Cove

What can I say except this was one hell of a challenge! I wanted simplicity in the form of abstraction combined with atmospheric perspective. Well, the day is crisp and bright, a bit windy, and the light is harsh. Somewhere in there lays a bit of compromise.

The largest areas of the painting -sky, water – were laid in with very wet washes and allowed to dry.

The clouds were lifted out later and more blue, wet paint applied over the initial light wash. Shadows and shapes were created during this step.

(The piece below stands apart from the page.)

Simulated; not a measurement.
{"formula": "Sc2S2ICl", "space_group": "Pmm2", "property": "electric field gradients and quadrupole couplings", "method": {"name": "r²SCAN+rVV10", "program": "dft", "known_error": "In our tests on 74 crystals, 83 quadrupole couplings of various elements lay typically 10% from the measured ones, and within 25% four times in five, though small ones can be far off."}, "notes": ["The gradients are for atoms at rest. Vzz is the tensor's principal value of largest size. A coupling is the size of eQVzz/h, for the isotope's tabulated quadrupole moment Q (Stone, IAEA, INDC(NDS)-0833, 2021). A site's number counts its element's sites in the structure's order.", "Spin–orbit coupling is left out, which can move the gradients at and beside I. In our tests it moved some heavy elements' by next to nothing, and Bi's in Bi₂Se₃ by over half.", "The remaining notes are on the crystal's structure and ground state.", "The gap in r²SCAN+rVV10 is typically 20 to 30% too narrow, by our tests.", "With spin–orbit coupling a gap in r²SCAN+rVV10 is usually too narrow, so it needn't be nearer the real one than the gap without."], "caution": "Some of these results are doubtful; see the notes after them.", "values": {"sites": {"Sc1": {"Vzz_1e21_V_per_m2": -0.95, "asymmetry": 0.22, "isotope": "45Sc", "quadrupole_coupling_size_MHz": 5.04, "highest_NQR_line_MHz": 1.07}, "Sc2": {"Vzz_1e21_V_per_m2": -0.146, "asymmetry": 0.36, "isotope": "45Sc", "quadrupole_coupling_size_MHz": 0.775, "highest_NQR_line_MHz": 0.164}, "S1": {"Vzz_1e21_V_per_m2": 1.11, "asymmetry": 0.25, "isotope": "33S", "quadrupole_coupling_size_MHz": 1.87, "highest_NQR_line_MHz": 0.945}, "S2": {"Vzz_1e21_V_per_m2": -1.51, "asymmetry": 0.36, "isotope": "33S", "quadrupole_coupling_size_MHz": 2.53, "highest_NQR_line_MHz": 1.29}, "I": {"Vzz_1e21_V_per_m2": -15.9, "asymmetry": 0.27, "isotope": "127I", "quadrupole_coupling_size_MHz": 264, "highest_NQR_line_MHz": 78.0}, "Cl": {"Vzz_1e21_V_per_m2": -4.81, "asymmetry": 0.88, "Vzz_axis": "along b", "isotope": "35Cl", "quadrupole_coupling_size_MHz": 9.51, "highest_NQR_line_MHz": 5.33}}}, "structure": {"cell": {"a": 3.788, "b": 5.084, "c": 8.148}, "sites": [["Sc", "1a", 0, 0, 0], ["Sc", "1d", 0.5, 0.5, 0.2504], ["S", "1b", 0, 0.5, 0.0368], ["S", "1c", 0.5, 0, 0.2163], ["I", "1b", 0, 0.5, 0.5123], ["Cl", "1c", 0.5, 0, 0.7955]], "relaxed_in": "r²SCAN+rVV10", "starting_structure": "a calculated one, made by putting other elements into a structure from the Materials Project or the Crystallography Open Database and relaxing it with the learned potential PET-OMat"}, "ground_state": {"method": "r²SCAN+rVV10", "program": "dft", "energy_above_hull_meV_per_atom": 9, "magnetic_order": "none"}, "notes_on_the_results": {"notes": ["By Löwdin's projections, Cl's p orbital along the axis of Vzz holds 1.88 electrons, and the two across it 1.80 each on average. These counts move charge from anions to cations, so they compare only between sites with like neighbours, and to about 0.03 electron. In our tests an imbalance of under 0.2 electron followed the gradient poorly.", "Where the asymmetry is near 1, Vzz's sign and axis say little."]}, "run_times": {"this_property": ["r²SCAN+rVV10 single point with electric field gradients (6 atoms, 252 k-points): 24 s on 4 vCPUs (Intel Xeon).", "r²SCAN+rVV10 single point (6 atoms, 252 k-points): 32 s on 4 vCPUs (Intel Xeon).", "Together these used 3.7 vCPU-minutes."]}}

The sea was a light wash with simple areas of white left behind in the foreground. Somehow the rest of it sort of happened using a large, flat brush. I find using flats really helps push the abstraction. The same can be said with the shoreline, using color to indicate plants, rocks, cliffs. The most “planned” part of the coastline were the houses and roofs. Dry brush with darker blues were applied with a wide 1″ brush to give the sea some dimension.

I had no idea how this painting would turn out. I like it for the simple fact I did achieve my desires for a simple, abstract painting which still has recognizable subject matter.

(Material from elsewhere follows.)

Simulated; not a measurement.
{"formula": "La2Pt2Ag3", "space_group": "C2/m", "property": "electric field gradients and quadrupole couplings", "method": {"name": "r²SCAN", "program": "our DFT code", "known_error": "In our tests on 74 crystals, 83 quadrupole couplings of various elements lay typically 10% from the measured ones, and within 25% four times in five, though small ones can be far off."}, "notes": ["The gradients are for atoms at rest. Vzz is the tensor's principal value of largest size. A coupling is the size of eQVzz/h, for the isotope's tabulated quadrupole moment Q (Stone, IAEA, INDC(NDS)-0833, 2021). A site's number counts its element's sites in the structure's order. The gradients are calculated with harder PAW data than usual, which can change the gradients at elements other than Pt by about a tenth.", "Spin–orbit coupling is left out, which can move the gradients at and beside Pt. In our tests it moved some heavy elements' by next to nothing, and Bi's in Bi₂Se₃ by over half.", "The gradient at Pt is what is left of large parts that cancel. In our repeats of gradients over 0.3 × 10²¹ V/m² that passed our other checks, our DFT code's and VASP's sizes differed by over a quarter at 3 of 36 sites of Pd and 12 of 55 of Pt."], "caution": "Some of these results are doubtful; see the notes after them.", "structure": {"cell": {"a": 10.192, "b": 4.233, "c": 7.262, "beta": 97.54}, "sites": [["La", "4i", 0.3814, 0, 0.664], ["Pt", "4i", 0.0963, 0, 0.6521], ["Ag", "2a", 0, 0, 0], ["Ag", "4i", 0.309, 0, 0.1084]], "relaxed_in": "r²SCAN", "starting_structure": "a calculated one from the Alexandria database"}, "values": {"sites": {"La": {"Vzz_1e21_V_per_m2": 4.62, "asymmetry": 0.57, "isotope": "139La", "quadrupole_coupling_size_MHz": 23.0, "highest_NQR_line_MHz": 4.76}, "Ag1": {"Vzz_1e21_V_per_m2": -12.5, "asymmetry": 0.17}, "Ag2": {"Vzz_1e21_V_per_m2": 8.81, "asymmetry": 0.48}}}, "ground_state": {"method": "r²SCAN", "program": "our DFT code", "energy_above_hull_meV_per_atom": 58, "magnetic_order": "none"}, "notes_on_the_results": {"notes": ["By Löwdin's projections, Pt's d orbitals hold 9.05 electrons, and dxy + dx²−y² − (dxz + dyz)/2 − dz² is +0.06, with z along the axis of Vzz. These counts move charge from anions to cations, so they compare only between sites with like neighbours, and to about 0.03 electron. A positive imbalance makes Vzz more positive, but uneven p orbitals, which aren't counted, often outweigh it.", "At La, Ag1 and Ag2, a coarser mesh of k-points may change the gradient by up to a quarter, or by 0.04 × 10²¹ V/m² where it is small.", "Where the asymmetry is near 1, Vzz's sign and axis say little."]}, "run_times": {"this_property": ["Our DFT code, r²SCAN single point with electric field gradients, 2 runs (7 atoms, 800 eV cutoff): 64 s (1,350 k-points) and 1.9 min (2,916 k-points) on 16 vCPUs (AMD EPYC).", "Our DFT code, r²SCAN single point (7 atoms, 576 k-points): 12 s on 16 vCPUs (AMD EPYC).", "Together these used 50 vCPU-minutes."]}}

Wouldn’t it be great if we all liked everything we did? Maybe not – then we would probably never progress!

Upward to the Beyond

What is the “right” way to hang an abstract? Is it the artist’s choice – the viewer’s choice – the hanger’s choice? The painting “Into the Blazing Hills” is one thing – the title telling you what I see. Inverted, I see “Upward to the Beyond” – moving toward the other side. What is the other side?

Putting my digital signature on this one gives it a different sort of reality – the signature grounds the painting and says “this is the bottom so upward is the top.” What is the top? What is the bottom?

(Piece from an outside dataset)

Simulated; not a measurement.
{"formula": "BaCuScSe3", "space_group": "Cmcm", "property": "core-level binding energy in X-ray photoemission", "of": {"line": "Ba 3d5/2"}, "method": {"name": "HSE06 without the valence electrons' spin–orbit coupling, with a core electron taken out of one atom in a supercell of 36 atoms, and the valence electrons relaxed (ΔSCF)", "program": "dft", "known_error": "In our tests without moments, this calculation in HSE06 put 15 measured lines of elements past Ti too low by 0.4 to 2.8 eV, and in our runs it put the 3d lines of Ba and Cs about 5 eV below estimates that add r²SCAN's shift to the metal's measured line, so only differences between one element's crystals should be set against measurements."}, "notes": ["The hole leaves the supercell charged. The DFT code adds 0.28 eV for its periodic images, with the electrons' permittivity of 6.7 to 8.4 that it gives in r²SCAN.", "Counted from the valence band's top, an energy tells as much of that top as of the atom's charge, and a spectrum that is counted from the Fermi level would lie higher.", "The energies are the calculation's own, with no measured line to set their scale. In the supercell, the DFT code's search for a lower state of the electrons was off. Satellites, vibrations and surfaces are left out.", "The remaining notes are on the crystal's structure and ground state.", "r²SCAN puts Cu's and Ag's filled d levels too high, so such a compound's gap is typically 0.6 to 1.1 eV too narrow, and can close."], "structure": {"cell": {"a": 4.061, "b": 13.928, "c": 10.247}, "sites": [["Ba", "4c", 0, 0.2525, 0.25], ["Cu", "4c", 0, 0.5329, 0.25], ["Sc", "4a", 0, 0, 0], ["Se", "4c", 0, 0.9345, 0.25], ["Se", "8f", 0, 0.3709, 0.5532]], "relaxed_in": "r²SCAN", "starting_structure": "a calculated one, made by putting other elements into a structure from the Materials Project or the Crystallography Open Database and relaxing it with the learned potential PET-OMat"}, "values": {"binding_energy_from_the_valence_band_top_eV": 775.78, "counted_from": "the valence band's top"}, "ground_state": {"method": "r²SCAN", "program": "dft", "energy_above_hull_meV_per_atom": 0, "magnetic_order": "none"}, "notes_on_the_results": {"notes": ["The same calculation in plain r²SCAN gives 778.99 eV. Part of that difference is the core's own, and alike in all of the element's crystals."]}, "run_times": {"this_property": ["HSE06 single point (12 atoms, 24 k-points): 20 s on 16 vCPUs (Intel Xeon).", "r²SCAN DFPT permittivity and Born charges with their ground state (12 atoms, 120 k-points, further k-points of its own for the field's response): 53 s on 16 vCPUs (AMD EPYC).", "pydefect, image-charge correction: 3 s on 4 vCPUs (AMD EPYC).", "HSE06 ΔSCF core-level binding energy from a ground state and a spin-polarised core-hole run (36 atoms, 8 k-points): 14 min on 32 vCPUs (AMD EPYC).", "r²SCAN single point (12 atoms, 24 k-points): 7 s on 4 vCPUs (Intel Xeon).", "r²SCAN ΔSCF core-level binding energy from a ground state and a spin-polarised core-hole run (36 atoms, 8 k-points): 95 s on 16 vCPUs (AMD EPYC).", "Together these used 8.2 vCPU-hours."]}}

Sideways, the painting does nothing for me, with the yellows on the left or right, but yellows on the top or bottom create a totally different feeling, but somehow the feeling is right. I will say, the yellows on the bottoms are more disconcerting and unsettling to me than when it is on the top. So, upset or comfort?

If I were to critique this at all, I would find this painting bottom-heavy in yellow, and moving upward it seems as if there are trees silhouetted against the sky. However, there is all this stuff in between, and it lacks the harmony, I think, that “Into the Blazing Hills” has. Perhaps it is the ability for me to recognize my surroundings – the hills of California – with either a sky and brilliant, blazing sunset – or a wildfire encroaching a bit of paradise, destruction being moments away.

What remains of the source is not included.